10

I am unable to understand when to use ReLU, Leaky ReLU and ELU. How do they compare to other activation functions(like the sigmoid and the tanh) and their pros and cons.

Ayazzia01
  • 113
  • 1
  • 1
  • 6

2 Answers2

5

Look at this ML glossary:

ELU

ELU is very similiar to RELU except negative inputs. They are both in identity function form for non-negative inputs.

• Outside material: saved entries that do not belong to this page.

{"formula": "amorphous Zn50La44Si6 oxide", "xc": "ML-r²SCAN", "remark": "a learned potential made the glass", "low-frequency dielectric constant": 19}
{"formula": "Y2Au/GaN(0001) Schottky junction", "xc": "ML-r²SCAN with HSE06 band edges", "remark": "this method failed a lab check", "barrier height ΦBn [eV]": 0.9}
{"formula": "orthorhombic Li4La15Cu2", "sg": "Cmmm", "xc": "ML-r²SCAN", "estimated bandgap [eV]": 0.0}
{"formula": "Mg25SnSe27", "sg": "I4mm", "xc": "ML-r²SCAN+rVV10", "formation energy [eV atom⁻¹]": -1.4}
{"formula": "XeF4(11-1) (P21/c)/ScN(100) (Fm-3m)", "xc": "ML-r²SCAN+rVV10", "remark": "this method failed a lab check", "work of separation W_sep [J/m^2]": 2.1}
{"formula": "(100)-oriented tetragonal LiIn2O3 surface", "sg": "I4/mmm", "xc": "ML-r²SCAN", "ionization potential (IP) [eV]": 4.7}
{"formula": "monoclinic Ba9Te9S16Br6O8", "sg": "P21", "xc": "ML-HSE", "estimated bandgap [eV]": 2.3}
{"formula": "rhombohedral Mn8Ga7Fe8Ag", "sg": "R-3m", "xc": "ML-r²SCAN", "formation energy [eV atom⁻¹]": -0.1}
{"formula": "NaTaO3(001)–AgMg(110) interface", "xc": "ML-r²SCAN+rVV10", "remark": "this method failed a lab check", "work of separation W_sep [J/m^2]": 1.0}
{"formula": "SrWO4(001) (I41/a) contacted by MoN(10-10) (P63mc)", "xc": "ML-r²SCAN+rVV10 with HSE06 band edges", "remark": "this method failed a lab check", "barrier height ΦBn [eV]": 1.3}
{"formula": "BaCr2O4", "sg": "Pmmn", "xc": "ML-r²SCAN+U", "remark": "without LO-TO splitting", "highest optical phonon frequency at Γ [cm^-1]": 648}
{"formula": "CaSi/Ge(111) Schottky junction", "xc": "ML-r²SCAN", "interface energy E_int [J/m^2]": 0.0}
{"formula": "trigonal Zn2Os(ON)6", "sg": "P-31m", "xc": "ML-r²SCAN", "mh* [m_e]": 4}
{"formula": "P63/mmc Zn(0001) on R-3m Bi2Se3(0001)", "xc": "ML-r²SCAN+rVV10 with HSE06 band edges", "remark": "this method failed a lab check", "barrier height ΦBn [eV]": -1.0}
{"formula": "trigonal CoAsO4", "sg": "P3121", "case": "absolute temperature 300 K", "xc": "ML-r²SCAN", "monoisotopic lattice thermal conductivity [W/(m·K)]": 2.9}
{"formula": "non-crystalline Se30Sb26Te24As20", "xc": "ML-r²SCAN+rVV10", "remark": "a learned potential made the glass", "formation energy [eV atom⁻¹]": 0.0}
{"formula": "(100)-oriented monoclinic Pd6TlSn11 surface", "sg": "Cm", "xc": "ML-RPBE", "RPBE Ead(HCOO) [eV]": -0.7}
{"formula": "orthorhombic Sr3PbV12O32", "sg": "Imm2", "xc": "ML-r²SCAN+U", "formation energy [eV atom⁻¹]": -2.5}
{"formula": "Ca2As3O8(OH)", "sg": "P21/m", "xc": "ML-HSE", "electronic contribution to the dielectric constant": 2.9}
{"formula": "Co/AlGaN2(10-10) Schottky junction", "xc": "ML-r²SCAN with HSE06 band edges", "remark": "this method failed a lab check", "barrier height ΦBn [eV]": 2.1}
{"formula": "orthorhombic Pr2Y15Zr5Bi2AsSe15", "sg": "Amm2", "xc": "ML-r²SCAN+rVV10", "shear modulus [GPa]": 48}
{"formula": "Ba2ZrS4(001) (I4/mmm) with a ZnAs(100) (Pbca) overlayer", "xc": "ML-r²SCAN+rVV10 with HSE06 band edges", "barrier height for holes going from ZnAs to Ba2ZrS4 [eV]": 1.4}
{"formula": "WTe2O7", "sg": "Pmn21", "case": "O vacancy, in the growth that favours it most", "xc": "ML-r²SCAN with HSE06 band edges", "remark": "further charges may be stable", "formation energy (EF = Eg/2) [eV]": 0.7}
{"formula": "SbCuI4", "sg": "C2/m", "case": "(31-1) surface", "xc": "ML-r²SCAN+D4", "specific surface energy [J/m^2]": 0.1}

Estimates, from a fitted model

# ML-estimated bulk modulus [GPa]; ML-estimated Debye temperature [K]; ML-estimated formation enthalpy [eV atom⁻¹]
GaSBr₃O₂ | 11, 152, -1.1
V2Se5 | 44, 219, -0.64
potassium sodium thulium sulfide K₂Na₃TmS₄ | 32, 288, -1.6
lithium manganese gallium oxide LiMnGaO₄ | 130, 559, -2.2
Ba₂SrGe₂O₇ | 76, 343, -2.8
calcium barium nitride Ca₀.₉₆Ba₀.₀₄N₂ | 80, 418, -0.55
NdMg₅ intermetallic (F4̄3m) | 40, 311, -0.10
MgO₁₂S₂V₂ | 49, 476, -2.0
AlCoReRu | 260, 357, -0.30
Y₀.₀₈O₁.₉₂Si₂₀.₂ | 90, 525, -0.25
MnFe₂ intermetallic | 140, 442, -0.02
BaTa₂O₃(AsO₄)₂ | 61, 355, -2.5
Al₂La₂O₇Sr | 160, 552, -3.6
PdNbV | 200, 328, -0.19
Ca₀.₉₆Sr₀.₀₅Sn₁.₀₁Fe₀.₀₁Si₀.₉₈O₅ | 120, 511, -2.8
Ge0.931SeSi0.019 | 35, 217, -0.28
I4/mcm Al₁.₉Sb₀.₁Cu | 110, 432, -0.19
bismuth magnesium oxide BiMgO₃ | 120, 395, -1.9
ytterbium indium oxide YbInO₃ (P6₃cm) | 170, 403, -2.8
Re₃H₂₁C₁₂O₇ | 14, 263, -0.39
Pb₇Ru₃ intermetallic | 78, 152, 0.08
MnFeRePt intermetallic | 230, 367, -0.16
LaTaCu2O6 | 120, 380, -2.4
scandium iridium selenide Sc₆IrSe₁₁ | 63, 259, -1.6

A fitted model's guesses for known or invented materials (not calculations):

amorphous germanium-antimony-tellurium-sulfur (4 at.% Ge, 15 at.% Sb, 43 at.% Te and 38 at.% S)
functional: ML-r2SCAN+D3
remark: a learned potential made the glass
formation energy: 0.0 eV/atom

amorphous gallium-germanium-tellurium-selenium (7 at.% Ga, 10 at.% Ge, 13 at.% Te and 70 at.% Se)
functional: ML-r2SCAN+D3
remark: a learned potential made the glass
formation energy: -0.1 eV/atom

amorphous germanium-silicon-antimony-selenium-sulfur (9 at.% Ge, 15 at.% Si, 21 at.% Sb, 45 at.% Se and 10 at.% S)
functional: ML-r2SCAN+D3
remark: a learned potential made the glass
formation energy: -0.3 eV/atom

amorphous La18.9Mg10Si9.2Y2O59.8
functional: ML-r2SCAN meta-GGA
remark: a learned potential made the glass
formation energy: -3.4 eV/atom

amorphous Y69Sr22Si9 oxide
functional: ML-r2SCAN meta-GGA
remark: a learned potential made the glass
formation energy: -3.4 eV/atom

amorphous Si34.2Mg4.2O39.4N22.2
functional: ML-r2SCAN meta-GGA
remark: a learned potential made the glass
formation energy: -2.1 eV/atom

amorphous S55Al26Y19 oxynitride with 18% N
functional: ML-r2SCAN meta-GGA
remark: a learned potential made the glass
formation energy: -2.4 eV/atom

amorphous Ta21.9Si7.6Y3.7O49.4N17.4
functional: ML-r2SCAN meta-GGA
remark: a learned potential made the glass
formation energy: -2.5 eV/atom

# Surrogate-model predictions for known or invented materials

Calculations on amorphous Sn14Ge6S80 with ML-r2SCAN+rVV10 (remark: a learned potential made the glass) yield a mass density of 2.9 g/cc. With ML-r2SCAN+rVV10, we obtain for amorphous Hf31Zn30In23Si16 oxide (remark: a learned potential made the glass) a mass density of 6.7 g/cc. Calculations on amorphous Si–Y–Al–O (18.8 at.% Si, 9.4 at.% Y, 8 at.% Al and 63.8 at.% O) with ML-r2SCAN+rVV10 (remark: a learned potential made the glass) yield a mass density of 3.3 g/cc. Calculations on amorphous NiCoP (atomic ratio Ni:Co:P = 38:25:37) with ML-DFT-r2SCAN (remark: a learned potential made the glass) yield a mass density of 7.1 g/cc. Calculations on amorphous Si–Ti–Ba–O (21.6 at.% Si, 9.6 at.% Ti, 3.1 at.% Ba and 65.6 at.% O) with ML-r2SCAN+rVV10 (remark: a learned potential made the glass) yield a mass density of 2.9 g/cc. With ML-DFT-r2SCAN, we obtain for amorphous FeHfB (atomic ratio Fe:Hf:B = 76:5:19) (remark: a learned potential made the glass) a mass density of 8.0 g/cc. With ML-r2SCAN+rVV10, we obtain for amorphous As54In33Zn13 oxide (remark: a learned potential made the glass) a mass density of 5.3 g/cc. With ML-r2SCAN+rVV10, we obtain for amorphous Si46Ge27Al18B9 oxide (remark: a learned potential made the glass) a mass density of 2.7 g/cc. With ML-DFT-r2SCAN, we obtain for amorphous NiWB (atomic ratio Ni:W:B = 53:21:26) (remark: a learned potential made the glass) a mass density of 11.6 g/cc. With ML-DFT-r2SCAN, we obtain for amorphous Fe88N6P6 (remark: a learned potential made the glass) a mass density of 7.4 g/cc. With ML-r2SCAN+rVV10, we obtain for amorphous As15Te64S21 (remark: a learned potential made the glass) a mass density of 5.0 g/cc. Calculations on amorphous Fe79B13P8 with ML-DFT-r2SCAN (remark: a learned potential made the glass) yield a mass density of 7.2 g/cc. With ML-r2SCAN+rVV10, we obtain for amorphous Ta–Ge–Ti–Si–O (17.6 at.% Ta, 5.5 at.% Ge, 3.6 at.% Ti, 3.6 at.% Si and 69.6 at.% O) (remark: a learned potential made the glass) a mass density of 5.9 g/cc. Calculations on amorphous CrP (atomic ratio Cr:P = 87:13) with ML-DFT-r2SCAN (remark: a learned potential made the glass) yield a mass density of 6.4 g/cc. With ML-DFT-r2SCAN, we obtain for amorphous NiAlSi (atomic ratio Ni:Al:Si = 62:16:22) (remark: a learned potential made the glass) a mass density of 6.9 g/cc. With ML-r2SCAN+rVV10, we obtain for amorphous Si–B–Zr–O (19.8 at.% Si, 8.7 at.% B, 6.3 at.% Zr and 65.2 at.% O) (remark: a learned potential made the glass) a mass density of 2.7 g/cc.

| formula | functional | remark | conduction band discontinuity (barrier for electrons) [eV] |
|---|---|---|---|
| a-Sn$_{0.8}$Hf$_{0.2}$O$_{1.22}$N$_{0.52}$/4H-SiC interface | ML-r2SCAN with hybrid band edges | a learned potential made the glass; this method failed a lab check | -1.41 |
| a-Al$_{0.6}$Si$_{0.4}$O$_{1.7}$/ML WSe$_{2}$ interface | ML-r2SCAN with hybrid band edges | a learned potential made the glass; this method failed a lab check | 1.60 |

Compound	Space group	Theory	Interband ε2 at 1.5 eV
Pd2GdGe2	I4/mmm, #139	ML-DFT (r2SCAN)	14.1
Cu7MgGe2	I4/mmm, #139	ML-DFT (r2SCAN)	14.7
PtCu15	P4/mmm, #123	ML-DFT (r2SCAN)	10.3
Sn2ZnRhSr	I-4m2, #119	ML-DFT (r2SCAN)	8.9
Y2Sc4Sn3Ru3	P-6	ML-DFT (r2SCAN)	23.5
AgGaZn21La14Sr18	R-3m, #166	ML-DFT (r2SCAN)	22.2
BaMg11Al	C2/m	ML-DFT (r2SCAN)	37.2
IrRhCr2	I-4m2, #119	ML-DFT (r2SCAN)	38.5
SrSi4AsIr6	I4mm, #107	ML-DFT (r2SCAN)	15.3
SrAl2SiMo2	Pmma, #51	ML-DFT (r2SCAN)	19.5
ScRh2IrB	P4/mmm	ML-DFT (r2SCAN)	18.2
Zn3Cu4Mg	R-3m, #166	ML-DFT (r2SCAN)	1.27
Mg2Ba3	R-3c, #167	ML-DFT (r2SCAN)	11.1
ZnSrBa2	P4/mmm, #123	ML-DFT (r2SCAN)	13.8
Ga3Pt4MgY2	P-4m2, #115	ML-DFT (r2SCAN)	19.6
PtRhMg4	I422, #97	ML-DFT (r2SCAN)	16.4
Zn3AuCa2Sb4	P-4m2, #115	ML-r2SCAN+rVV10	11.0
CaIrSc	Pnma, #62	ML-DFT (r2SCAN)	22.3
Pd2Mg3Y	Immm, #71	ML-DFT (r2SCAN)	20.9
Fe3Ga4In2Zr2	R-3m, #166	ML-DFT (r2SCAN)	27.1
LaB2N2	I4/mcm, #140	ML-DFT (r2SCAN)	2.59
Ag2Y5Sb3P2	P-6m2, #187	ML-DFT (r2SCAN)	11.6
Hf4Ti2BeB2Mo9	P63/mmc, #194	ML-DFT (r2SCAN)	34.2
Mo15Au2Zr2	R-3m, #166	ML-DFT (r2SCAN)	43.3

# A fitted model's guesses for possibly hypothetical materials

| Formula | Space group | System | Theory | Formation energy [eV] |
|---|---|---|---|---|
| Sr2P2Se6 | P2_1/c | neutral P vacancy defect (Vac(P)), P-rich | ML-DFT-r2SCAN | 2.73 |
| Zr6MgN8 | Fm-3m | neutral N vacancy defect (Vac(N)), N-rich | ML-DFT-r2SCAN | 3.43 |
| Ta3B4 | Immm | neutral B vacancy defect (Vac(B)), B-rich | ML-DFT-r2SCAN | 0.81 |
| SnRh12O20 | I23 | neutral Rh vacancy defect (Vac(Rh)), Rh-rich | ML-DFT-r2SCAN | 1.85 |
| MoNbRb2Se2S2 | P2_1/m | neutral Mo vacancy defect (Vac(Mo)), Mo-rich | ML-DFT-r2SCAN | 1.70 |
| PtDy2Si | Amm2 | neutral Dy vacancy defect (Vac(Dy)), Dy-rich | ML-DFT-r2SCAN | 3.77 |
| La21Mn8C12Tl7 | Fm-3m | neutral Mn vacancy, Mn-rich | ML-DFT-r2SCAN | 1.84 |
| Nb3LaO9 | P6_3/m | neutral La vacancy defect (Vac(La)), La-rich | ML-DFT-r2SCAN | 14.74 |
| Ga6Mg3As8 | Pmm2 | neutral Mg vacancy defect (Vac(Mg)), Mg-rich | ML-DFT-r2SCAN | 3.00 |
| CaBiRhO6 | P-31c | neutral O vacancy, O-rich | ML-DFT-r2SCAN | 0.97 |
| Pm3SbN2 | P-3m1 | neutral N vacancy defect (Vac(N)), N-rich | ML-DFT-r2SCAN | 3.61 |
| ScWVB2 | Pmmn | neutral Sc vacancy defect (Va(Sc)), Sc-rich | ML-DFT-r2SCAN | 3.87 |
| Cd3O2S | Imm2 | neutral S vacancy, S-rich | ML-r2SCAN+rVV10 | 2.11 |
| RuYSi | Pnma | neutral Si vacancy defect (Vac(Si)), Si-rich | ML-DFT-r2SCAN | 3.59 |
| Ir5Co4Mn | P4/mmm | neutral Mn vacancy defect (Vac(Mn)), Mn-rich | ML-DFT-r2SCAN | 2.44 |
| GdTlTe2 | R-3m | neutral Te vacancy defect (Vac(Te)), Te-rich | ML-DFT-r2SCAN | 3.81 |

On the other hand, ELU becomes smooth slowly until its output equal to $-\alpha$ whereas RELU sharply smoothes.

Pros

  • ELU becomes smooth slowly until its output equal to $-\alpha$ whereas RELU sharply smoothes.
  • ELU is a strong alternative to ReLU.
  • Unlike to ReLU, ELU can produce negative outputs.

Cons

  • For $x > 0$, it can blow up the activation with the output range of [0, inf].

ReLU

Pros

  • It avoids and rectifies vanishing gradient problem.
  • ReLu is less computationally expensive than tanh and sigmoid because it involves simpler mathematical operations.

Cons

  • One of its limitations is that it should only be used within hidden layers of a neural network model.
  • Some gradients can be fragile during training and can die. It can cause a weight update which will makes it never activate on any data point again. In other words, ReLu can result in dead neurons.
  • In another words, For activations in the region ($x<0$) of ReLu, gradient will be 0 because of which the weights will not get adjusted during descent. That means, those neurons which go into that state will stop responding to variations in error/ input (simply because gradient is 0, nothing changes). This is called the dying ReLu problem.
  • The range of ReLu is $[0,\infty)$. This means it can blow up the activation.

LeakyRelu

LeakyRelu is a variant of ReLU. Instead of being 0 when $z<0$, a leaky ReLU allows a small, non-zero, constant gradient α (Normally, $\alpha=0.01$). However, the consistency of the benefit across tasks is presently unclear. [1]

Pros

  • Leaky ReLUs are one attempt to fix the “dying ReLU” problem by having a small negative slope (of 0.01, or so).

Cons

  • As it possess linearity, it can’t be used for the complex Classification. It lags behind the Sigmoid and Tanh for some of the use cases.

Further reading

  • Delving Deep into Rectifiers: Surpassing Human-Level Performance on ImageNet Classification, Kaiming He et al. (2015)
OmG
  • 1,249
  • 9
  • 19
0

<ReLU>

Pros:

  • It mitigates Vanishing Gradient Problem.

Cons:

  • It causes Dying ReLU Problem.
  • It's non-differentiable at x=0.

<Leaky ReLU>

Pros:

  • It mitigates Vanishing Gradient Problem.
  • It mitigates Dying ReLU Problem. *0 is still produced for the input value 0 so Dying ReLU Problem is not completely avoided.

Cons:

  • It's non-differentiable at x=0.

<ELU>

Pros:

  • It normalizes negative input values so the convergence with negative input values is stable.
  • It mitigates Vanishing Gradient Problem.
  • It mitigates Dying ReLU Problem. *0 is still produced for the input value 0 so Dying ReLU Problem is not completely avoided.

Cons:

  • It's computationally expensive because of exponential operation.
  • It's non-differentiable at x = 0 if a is not 1.